Task directions »
According to the blog post on universal statements, which beliefs do the commenters and bloggers at Freethought Blogs appear to have clustered around?

Jason Thibeault, who blogs as Lousy Canuck at Freethought Blogs, posted yesterday asking something along these lines: Are universal statements always a problem? His answer: maybe. He says:
It occurs to me that many (“ALL!” “Shh.”) of our problems around these parts viz every new conflagration, from our recent conversation with Mallorie Nasrallah, to thestatement by DJ Grothe that we only blog about controversial topics for hits, to the pushback against a Rebecca Watson blog title as though it meant she hates all atheists, is the fact that we as skeptics seem to have a problem with blanket universals even when they are not intended as universals. They are the quickest single thing you can do to engender hatred amongst your commentariat.
Much of the problem with Mallorie’s open letter to the skeptical community has to do with the universal statement that skeptics “shouldn’t change for anyone”. While she claims she wrote the letter solely for the purpose of expressing her own views of the community, she presented it in the midst of a number of controversies wherein people have been demonstrably misogynistic to bloggers like Greta Christina or new women in the community like the 15 year old Lunam on r/atheism. This caused some outrage in the context of the greater fight we’ve been waging — the fight against entrenched sexism in our communities.
For context, I always use the plural for communities because neither atheism nor skepticism have a single overarching community, much less a greater community for either one. We have a set of loosely allied communities, each manifesting their own sets of values and beliefs. The commenters and bloggers at Freethought Blogs appear to have clustered around beliefs in humanism as well as skepticism and atheism, and will fight a misogynist comment as quickly as a creationist or woo-peddling one. I don’t believe that the levels of sexism in our collective online communities are very different from the background of the internet as a whole, no matter how much of a safe space we’ve carved out here. However, there are three things that are important and mitigating factors to that blanket statement about the levels of sexism.

Dataset extract »
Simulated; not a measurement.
{"formula": "CaAmO(BO3)", "space_group": "Pnma", "property": "relaxed structure and formation energy", "method": {"name": "r²SCAN", "program": "dft", "known_error": "On compounds of Pa to Cm in our tests, with or without rVV10, it missed over 50 measured formation enthalpies by 0.07 to 0.08 eV per atom and 147 volumes by 2.2% on average."}, "notes": ["DFT took every step of the relaxation. No distortion of lower symmetry was looked for, except any that an order of spins or orbitals brings, so the crystal may be unstable against one.", "The values with spin–orbit coupling rest on a further run, with no atom moved and the spins started along c. All the others leave it out. With Pa to Cm we haven't tested the coupling's effect on the formation energy against measurement, and it can differ much between functionals and between programs.", "The hull is built from a list of measured and predicted phases of these elements, in the same method. Most of those were relaxed by a learned potential and then loosely by DFT, which in a few left the potential's cell as it was.", "In our tests the cohesive energies of Th to Cm missed by up to 1 eV per atom.", "The density takes Am's mass number as 243.", "A label such as O1 counts that element's sites, in the structure's order.", "Our list of phases has no other structure of this formula, so none was compared.", "Nearly all the compounds of Am from which the hull is built are copies of like elements' compounds, so a missing competing phase is likelier than usual.", "A partly filled 5f shell has several states in r²SCAN, and a calculation can end in one that is up to 0.1 eV per atom above the lowest, with another gap and another ranking of the magnetic orders. In our tests against measurement, r²SCAN bound trivalent americium too weakly, by about 0.8 eV for each Am atom, and tetravalent by 0.4. So it can make americium divalent where it really isn't.", "The moments on americium are the spins alone, without the orbital moment. In trivalent americium, the usual kind, the orbital moment cancels the spin, so americium may really have no moment.", "Americium has no stable isotope, so this crystal is radioactive.", "Its two gaps alone don't show whether spin–orbit coupling has inverted the bands.", "With spin–orbit coupling a gap in r²SCAN is usually too narrow, unless the bands are inverted, so it needn't be nearer the real one than the gap without.", "r²SCAN can choose the wrong magnetic order, or give one to a crystal that really has none."], "caution": "Some of these results are doubtful; see the notes after them.", "values": {"formation_energy_eV_per_atom": -3.127, "energy_above_hull_meV_per_atom": 10, "cohesive_energy_eV_per_atom": 6.26, "band_gap_eV": 0.39, "gap_is_direct": true, "least_direct_gap_eV": 0.39, "density_g_per_cm3": 6.19, "volume_Å3_per_atom": 13.72, "magnetic_order": "ferromagnetic", "kind_of_order_is_decided_in_this_method": false, "net_moment_μB_per_formula_unit": 6.0, "formation_energy_with_spin_orbit_eV_per_atom": -3.147, "band_gap_with_spin_orbit_eV": 0.25, "dimensions_of_bonding": 3, "is_polar": false, "nearest_neighbours_Å": {"B–O": 1.38, "Ca–O": 2.22, "Am–O": 2.27}, "neighbours": {"Ca": "6 O at 2.22 to 2.50 Å [CaO₆ octahedron, uneven bonds, angles 80 to 110°]", "Am": "7 O at 2.27 to 2.62 Å", "B": "3 O (1 at 1.38 and 2 at 1.39 Å)", "O1": "1 Ca at 2.22 Å and 3 Am (1 at 2.27 and 2 at 2.28 Å)", "O2 and O4": "1 B at 1.38 to 1.39 Å, 2 Ca at 2.39 to 2.50 Å and 1 Am at 2.45 to 2.62 Å", "O3": "1 B at 1.39 Å, 1 Ca at 2.37 Å and 2 Am at 2.53 Å"}, "shortest_distances_of_other_pairs_Å": {"Am–Am": 3.6, "Ca–Am": 3.67, "Ca–Ca": 3.69}, "lowest_mixture_of_other_formulas": [{"formula": "Ca3(BO3)2", "space_group": "R-3c", "share_of_atoms": 0.524, "formation_energy_eV_per_atom": -3.146, "structure_is_from": "the Materials Project"}, {"formula": "Am2O3", "space_group": "Ia-3", "share_of_atoms": 0.238, "formation_energy_eV_per_atom": -3.215}, {"formula": "AmBO3", "space_group": "Cmcm", "share_of_atoms": 0.238, "formation_energy_eV_per_atom": -3.038, "structure_is_by_analogy": true}], "energy_above_that_mixture_meV_per_atom": 10}, "structure": {"cell": {"a": 10.549, "b": 3.692, "c": 9.865}, "sites": [["Ca", "4c", 0.0795, 0.25, 0.1865], ["Am", "4c", 0.1262, 0.25, 0.5792], ["B", "4c", 0.1897, 0.25, 0.8695], ["O", "4c", -0.002, 0.25, 0.3943], ["O", "4c", 0.0624, 0.25, 0.8355], ["O", "4c", 0.2261, 0.25, 0.0044], ["O", "4c", 0.2791, 0.25, 0.7656]], "relaxed_in": "r²SCAN", "before_relaxation": {"source": "a guess, made by putting other elements into another crystal's structure, with its cell estimated from like compounds, by learned potentials and a fit to DFT's volumes", "space_group": "Pnma", "cell": {"a": 10.584, "b": 3.703, "c": 9.813}, "sites": [["Ca", "4c", 0.0807, 0.25, 0.1823], ["Am", "4c", 0.121, 0.25, 0.5855], ["B", "4c", 0.1929, 0.25, 0.8699], ["O", "4c", 0.0007, 0.25, 0.3882], ["O", "4c", 0.0653, 0.25, 0.8391], ["O", "4c", 0.2321, 0.25, 0.0039], ["O", "4c", 0.279, 0.25, 0.7632]]}}, "notes_on_the_results": {"notes": ["Through its 6 O, Ca shares edges with 2 Ca and 4 Am, and corners with 1 Am and 5 B. Through its 7 O, Am shares edges with 4 Ca, 4 Am and 1 B, and corners with 1 Ca and 2 B. Through its 3 O, B shares an edge with 1 Am, and corners with 5 Ca and 2 Am.", "The formation energy is relative to fcc Ca, distorted double hcp Am (antiferromagnetic in r²SCAN, unlike the real metal), α-rhombohedral B and O₂ molecules.", "The relaxed crystal is itself among the listed phases, one built by analogy with a form of CaYBO₄.", "The magnetic order is undecided, since the lowest states are too close to rank with confidence.", "The band gap is direct, at Γ. Both edges of the gap belong to the majority spin. r²SCAN puts the filled 5f levels of americium too high and the empty ones too low, so the real gap may be much wider than r²SCAN's, as it was by 1.5 to 2 eV in our tests of three dioxides."]}, "run_times": {"relaxation_and_ground_state": ["r²SCAN single point (28 atoms, 24 k-points, spin-polarised): 77 s on 4 vCPUs (Intel Xeon).", "r²SCAN single point, 17 runs (spin-polarised): from 24 s (28 atoms, 60 k-points, light settings) to 3.4 min (112 atoms, 16 k-points, light settings) on 16 vCPUs (Intel Xeon), summing to 16 min.", "r²SCAN relaxation (28 atoms, 60 k-points, spin-polarised, 8 steps): 5.5 min on 16 vCPUs (Intel Xeon).", "r²SCAN single point with band energies, 3 runs (28 atoms, spin-polarised): from 52 s (32 k-points, bands at 13 k-points) to 99 s (96 k-points, bands at 92 k-points) on 16 vCPUs (Intel Xeon), summing to 3.4 min.", "r²SCAN+SOC single point with band energies, 2 runs (28 atoms, 32 k-points): 4.7 min (bands at 13 k-points) and 22 min (with a search for the band edges over many further k-points) on 16 vCPUs (Intel Xeon).", "Together these used 14 vCPU-hours."]}}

Answer box »
Humanism as well as skepticism and atheism.